Margaret's army was attacked as her men tried to move down the hill towards the Yorkists. Once the battle was lost her army could only flee through the Bloody Meadow towards the Lower Lode, where they might have hoped to escape across the river Severn on the ferry, or back into a generally hostile town. Bloody Meadow was within the Park. Those who fled this way and entered the Park were certainly trapped and apparently slaughtered. The road into Tewkesbury probably followed the banks of the Mill Avon, skirting the Abbey precinct and cemetery. It would have come into Mill Lane and then into Church Street. Some of the Lancastrian army followed this escape route and were drowned in a mill pond. The pond above the Abbey Mill was large enough for this to happen. Some reached the Abbey but were not saved.

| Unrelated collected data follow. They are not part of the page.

Au 0.968 -4.875 -10.385
Au -1.867 -9.748 -10.347
Cl -3.772 -13.005 -7.821
Cl -0.911 -11.359 -7.815
Cl -3.722 -9.744 -7.821
Cl -0.914 -8.137 -7.833
Cl -3.75 -6.484 -7.822
Cl 1.9 -6.491 -7.775
Cl -0.904 -4.861 -7.81
Cl 1.893 -3.247 -7.786
Cl 1.882 -9.741 -7.717
Ti -4.713 -11.329 -6.258
Ti -4.699 -8.147 -6.252
Ti -1.809 -6.496 -6.257
Ti -1.869 -9.753 -6.217
Ti 0.933 -8.102 -6.17
Ti -4.739 -4.887 -6.204
Ti 0.944 -4.876 -6.19
Ti -1.854 -3.245 -6.238
Ti 0.942 -1.634 -6.184
Cl -3.695 -6.581 -4.672
Cl -3.743 -3.183 -4.667
Cl -0.957 -8.127 -4.626
Cl -0.948 -1.626 -4.626
Au -3.748 -9.751 -4.292
Au -0.956 -4.872 -4.278
Cl -0.018 -6.468 -1.694
Cl -0.003 -3.275 -1.701
Cl -0.035 -9.747 -1.636

One interstitial Ti atom (Au6Cl30Ti19, charge +4), relaxed in r2SCAN+rVV10:
55
Lattice="0 -9.7417 0 -6.5631 -4.8709 -6.1594 3.7453 0 -12.3102" pbc="T T T"
Cl -2.836 -11.375 -16.892
Cl -2.845 -8.129 -16.821
Au -2.875 -4.847 -16.527
Ti -0.967 -8.124 -15.144
Cl 1.078 -8.099 -13.981
Cl -1.964 -6.338 -13.958
Cl -1.887 -12.98 -13.92
Cl 0.954 -11.365 -13.94
Cl -1.97 -9.857 -13.915
Cl 0.953 -4.849 -13.91
Ti -0.016 -9.686 -12.398
Ti -2.799 -8.078 -12.403
Ti -0.008 -6.5 -12.392
Ti -2.874 -11.418 -12.322
Ti 2.872 -8.113 -12.324
Ti 2.8 -4.887 -12.307
Ti -2.88 -4.801 -12.289
Ti 0.016 -3.24 -12.335
Ti 2.813 -1.624 -12.319
Cl -4.672 -8.108 -10.796
Cl 0.923 -8.104 -10.799
Cl -1.875 -6.482 -10.792
Cl 0.91 -1.597 -10.792
Cl -4.704 -11.334 -10.737
Cl -1.861 -3.231 -10.744
Au -1.885 -9.716 -10.489
Au -4.7 -4.873 -10.379
Au 0.89 -4.896 -10.419
Cl -0.953 -11.364 -7.757
Cl -0.943 -8.093 -7.782
Cl 1.83 -6.486 -7.772
Cl 1.841 -3.236 -7.806
Cl -3.747 -13.017 -7.743
Cl -3.728 -9.76 -7.696
Cl 1.841 -9.714 -7.732
Cl -3.748 -6.519 -7.682
Cl -0.961 -4.859 -7.704
Ti -4.733 -11.411 -6.193
Ti -1.807 -9.705 -6.178
Ti 0.928 -8.096 -6.162
Ti 0.921 -4.854 -6.169
Ti 0.923 -1.617 -6.183
Ti -4.65 -8.182 -6.096
Ti -1.851 -6.496 -6.145
Ti -4.697 -4.876 -6.123
Ti -1.879 -3.237 -6.132
Cl -0.908 -8.113 -4.574
Cl -3.77 -3.262 -4.559
Cl -0.903 -1.618 -4.568
Cl -3.734 -6.505 -4.491
Au -3.604 -10.024 -4.216
Au -0.923 -4.856 -4.216
Cl 0.04 -9.77 -1.564
Cl 0.014 -6.479 -1.632
Cl 0.036 -3.262 -1.544

One interstitial Ti atom (Au6Cl30Ti19, charge -2), loosely relaxed in r2SCAN+rVV10:
55
Lattice="0 -9.7417 0 -6.5631 -4.8709 -6.1594 3.7453 0 -12.3102" pbc="T T T"
Cl -2.782 -11.412 -16.93
Ti -1.388 -7.294 -16.749
Au -2.781 -4.942 -16.574
Cl -3.379 -8.357 -16.469
Cl -1.87 -13.026 -13.927
Cl 0.939 -11.396 -13.899
Cl -1.868 -9.77 -13.878
Cl 0.934 -8.158 -13.931
Cl -1.867 -6.535 -13.906
Cl 0.939 -4.875 -13.741
Ti -2.809 -11.402 -12.324
Ti -0.012 -9.74 -12.306
Ti -2.808 -8.138 -12.295
Ti 2.795 -8.141 -12.305
Ti -0.026 -6.567 -12.286
Ti -2.814 -4.887 -12.298
Ti 2.877 -4.847 -12.281
Ti -0.044 -3.246 -12.269
Ti 2.854 -1.86 -12.237
Cl -4.686 -11.407 -10.75
Cl 0.954 -8.167 -10.711
Cl -4.67 -8.112 -10.719
Cl -1.898 -6.527 -10.721
Cl -1.905 -3.266 -10.706
Cl 0.883 -1.615 -10.726
Au -1.891 -9.774 -10.365
Au 0.815 -4.989 -10.359
Au -4.697 -4.872 -10.348
Cl -3.633 -9.9 -7.963
Cl -3.677 -6.437 -7.93
Cl -3.739 -13.051 -7.803
Cl -0.869 -11.387 -7.806
Cl -0.902 -8.103 -7.824
Cl 1.901 -6.509 -7.783
Cl 1.905 -9.76 -7.74
Cl -0.895 -4.883 -7.724
Cl 1.856 -3.237 -7.677
Ti -4.653 -8.17 -6.618
Ti -4.675 -11.346 -6.267
Ti -1.847 -9.75 -6.252
Ti 0.957 -8.141 -6.185
Ti -1.926 -6.497 -6.175
Ti -1.847 -3.221 -6.2
Ti -4.524 -5.012 -6.099
Ti 0.987 -4.884 -6.145
Ti 0.95 -1.608 -6.142
Cl -0.925 -8.141 -4.631
Cl -3.728 -3.146 -4.648
Cl -0.962 -1.58 -4.609
Au -3.809 -9.61 -4.381
Au -0.799 -4.809 -4.255
Cl -3.255 -6.056 -4.151
Cl -0.105 -3.311 -1.769
Cl -0.015 -6.533 -1.654
Cl 0.038 -9.839 -1.486

One interstitial Ti atom (Au6Cl30Ti19, charge +3, atomic moments summing to 0.9 μB), relaxed in r2SCAN+rVV10:
55
Lattice="0 -9.7417 0 -6.5631 -4.8709 -6.1594 3.7453 0 -12.3102" pbc="T T T"
Cl -2.817 -11.371 -16.903
Cl -2.876 -8.147 -16.908
Au -2.823 -4.871 -16.545
Ti -1.02 -8.08 -15.347
Cl -1.895 -12.977 -13.883
Cl 0.92 -11.354 -13.913
Cl -1.916 -9.798 -13.856
Cl 0.991 -8.115 -13.945
Cl -1.931 -6.367 -13.892
Cl 0.912 -4.856 -13.88
Ti -2.842 -11.407 -12.274
Ti 0.001 -9.745 -12.285
Ti -2.804 -8.085 -12.301
Ti 2.858 -8.125 -12.326
Ti 0.017 -6.505 -12.307
Ti 2.78 -4.908 -12.329
Ti -2.873 -4.803 -12.25
Ti -0.003 -3.225 -12.287
Ti 2.802 -1.613 -12.338
Cl -4.714 -11.341 -10.715
Cl -4.707 -8.111 -10.745
Cl 0.956 -8.122 -10.734
Cl -1.872 -6.471 -10.722
Cl -1.88 -3.235 -10.686
Cl 0.95 -1.61 -10.719
Au -1.893 -9.729 -10.383
Au -4.726 -4.866 -10.354
Au 0.92 -4.882 -10.369
Cl -3.745 -13.012 -7.803
Cl -0.922 -11.361 -7.788
Cl -3.728 -9.769 -7.759
Cl -0.913 -8.098 -7.815
Cl -3.748 -6.507 -7.756
Cl 1.875 -3.237 -7.763
Cl 1.872 -9.714 -7.716
Cl 1.873 -6.476 -7.748
Cl -0.924 -4.85 -7.743
Ti -4.737 -11.419 -6.237
Ti -1.811 -9.709 -6.22
Ti -4.653 -8.176 -6.162
Ti 0.938 -8.093 -6.155
Ti -1.833 -6.487 -6.197
Ti -4.702 -4.861 -6.186
Ti 0.924 -4.858 -6.156
Ti -1.873 -3.231 -6.174
Ti 0.932 -1.612 -6.168
Cl -0.936 -8.11 -4.603
Cl -3.718 -6.472 -4.585
Cl -3.767 -3.262 -4.599
Cl -0.933 -1.609 -4.583
Au -3.6 -10.038 -4.252
Au -0.944 -4.857 -4.233
Cl -0.024 -6.494 -1.661
Cl 0.009 -9.762 -1.604
Cl -0.001 -3.27 -1.601

One interstitial Ti atom (Au6Cl30Ti19, charge +1, atomic moments summing to 0.8 μB), loosely relaxed in r2SCAN+rVV10:
55
Lattice="0 -9.7417 0 -6.5631 -4.8709 -6.1594 3.7453 0 -12.3102" pbc="T T T"
Cl -2.825 -11.378 -16.929
Cl -2.783 -8.118 -16.913
Au -3.045 -4.867 -16.619
Ti -0.777 -4.923 -15.427
Cl 0.864 -8.096 -13.978
Cl -1.909 -12.989 -13.919
Cl 0.902 -11.358 -13.95
Cl -1.886 -9.747 -13.888
Cl -1.942 -6.491 -13.918
Cl 1.013 -4.855 -13.834
Ti 2.74 -8.054 -12.408
Ti 2.806 -1.67 -12.382
Ti -2.829 -11.345 -12.299
Ti -0.014 -9.728 -12.32
Ti -2.839 -8.147 -12.292
Ti -0.055 -6.492 -12.322
Ti -2.863 -4.86 -12.263
Ti 2.878 -4.84 -12.324
Ti -0.015 -3.225 -12.29
Cl 0.913 -8.098 -10.755
Cl -4.711 -11.349 -10.737
Cl -4.726 -8.13 -10.741
Cl -1.909 -6.49 -10.715
Cl -1.899 -3.235 -10.711
Cl 0.942 -1.607 -10.731
Au -1.877 -9.745 -10.36
Au -4.736 -4.875 -10.357
Au 0.954 -4.875 -10.402
Cl -3.762 -13.007 -7.81
Cl -0.917 -11.361 -7.808
Cl -3.717 -9.745 -7.813
Cl -0.917 -8.136 -7.824
Cl -3.74 -6.505 -7.817
Cl 1.891 -6.489 -7.785
Cl -0.911 -4.867 -7.797
Cl 1.877 -3.253 -7.793
Cl 1.883 -9.732 -7.732
Ti -4.706 -11.33 -6.241
Ti -1.869 -9.748 -6.207
Ti -4.693 -8.152 -6.236
Ti 0.939 -8.103 -6.173
Ti -1.82 -6.5 -6.234
Ti -4.686 -4.931 -6.184
Ti 0.937 -4.881 -6.189
Ti -1.852 -3.254 -6.218
Ti 0.953 -1.628 -6.186
Cl -0.943 -8.136 -4.612
Cl -3.688 -6.603 -4.633
Cl -3.74 -3.192 -4.622
Cl -0.942 -1.626 -4.619
Au -3.75 -9.761 -4.269
Au -0.946 -4.881 -4.257
Cl -0.006 -6.459 -1.691
Cl 0.009 -3.257 -1.692
Cl -0.014 -9.733 -1.622

One interstitial Ti atom (Au6Cl30Ti19, charge -1, atomic moments summing to 2.5 μB), loosely relaxed in r2SCAN+rVV10:
55
Lattice="0 -9.7417 0 -6.5631 -4.8709 -6.1594 3.7453 0 -12.3102" pbc="T T T"
Cl -2.799 -11.448 -16.909
Ti -1.35 -7.226 -16.656
Cl -3.363 -8.369 -16.568
Au -2.822 -4.951 -16.531
Cl -1.886 -13.029 -13.952
Cl -1.856 -6.555 -13.966
Cl 0.921 -11.403 -13.906
Cl -1.876 -9.777 -13.897
Cl 0.927 -8.186 -13.944
Cl 0.921 -4.877 -13.776
Ti -2.811 -11.404 -12.339
Ti -0.032 -9.772 -12.311
Ti -2.812 -8.151 -12.315
Ti 2.799 -8.152 -12.333
Ti -0.021 -6.571 -12.308
Ti -2.819 -4.892 -12.323
Ti 2.815 -4.937 -12.293
Ti -0.071 -3.261 -12.283
Ti 2.779 -1.819 -12.232
Cl -4.678 -11.389 -10.756
Cl 0.941 -8.182 -10.724
Cl -4.662 -8.104 -10.724
Cl -1.903 -6.528 -10.745
Cl -1.927 -3.276 -10.718
Cl 0.842 -1.638 -10.717
Au -1.9 -9.778 -10.378
Au 0.805 -4.993 -10.372
Au -4.682 -4.867 -10.364
Cl -3.647 -9.868 -7.962
Cl -3.743 -13.056 -7.785
Cl -0.88 -11.37 -7.809
Cl 1.901 -9.754 -7.763
Cl -0.901 -8.094 -7.83
Cl 1.897 -6.494 -7.799
Cl -3.674 -6.449 -7.848
Cl -0.887 -4.849 -7.737
Cl 1.861 -3.234 -7.719
Ti -4.65 -8.186 -6.525
Ti -4.678 -11.349 -6.243
Ti -1.839 -9.733 -6.239
Ti 0.962 -8.126 -6.195
Ti -1.83 -6.476 -6.165
Ti 0.992 -4.871 -6.162
Ti -1.844 -3.198 -6.187
Ti 0.964 -1.604 -6.156
Ti -4.557 -5.011 -6.051
Cl -0.894 -8.142 -4.61
Cl -3.721 -3.145 -4.61
Cl -0.938 -1.57 -4.589
Au -3.798 -9.603 -4.349
Cl -3.169 -6.043 -4.168
Au -0.755 -4.771 -4.245
Cl -0.009 -6.54 -1.669
Cl -0.094 -3.322 -1.691
Cl 0.05 -9.851 -1.484

One interstitial Cl atom (Au6Cl31Ti18, charge +1), relaxed in r2SCAN+rVV10:
55
Lattice="0 -9.7417 0 -6.5631 -4.8709 -6.1594 3.7453 0 -12.3102" pbc="T T T"
Cl -2.802 -11.433 -16.997
Cl -2.85 -8.178 -16.99
Au -2.818 -4.917 -16.612
Cl 0.966 -8.201 -14.062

The Yorkist Edward IV was established on the throne as a result of the battle, and his badge, the Sun, was put onto the ceiling of the tower of Tewkesbury Abbey. But the Yorkist triumph did not endure long. Edward died in 1483, and his brother Richard III seized the throne from Edward's young son. Richard III again faced the Lancastrians, this time under Henry Tudor, at Bosworth Field on 22 August 1485. Margaret's failure at Tewkesbury was decisively avenged; Richard III was killed in the battle and the Tudors ruled England for more than a hundred years.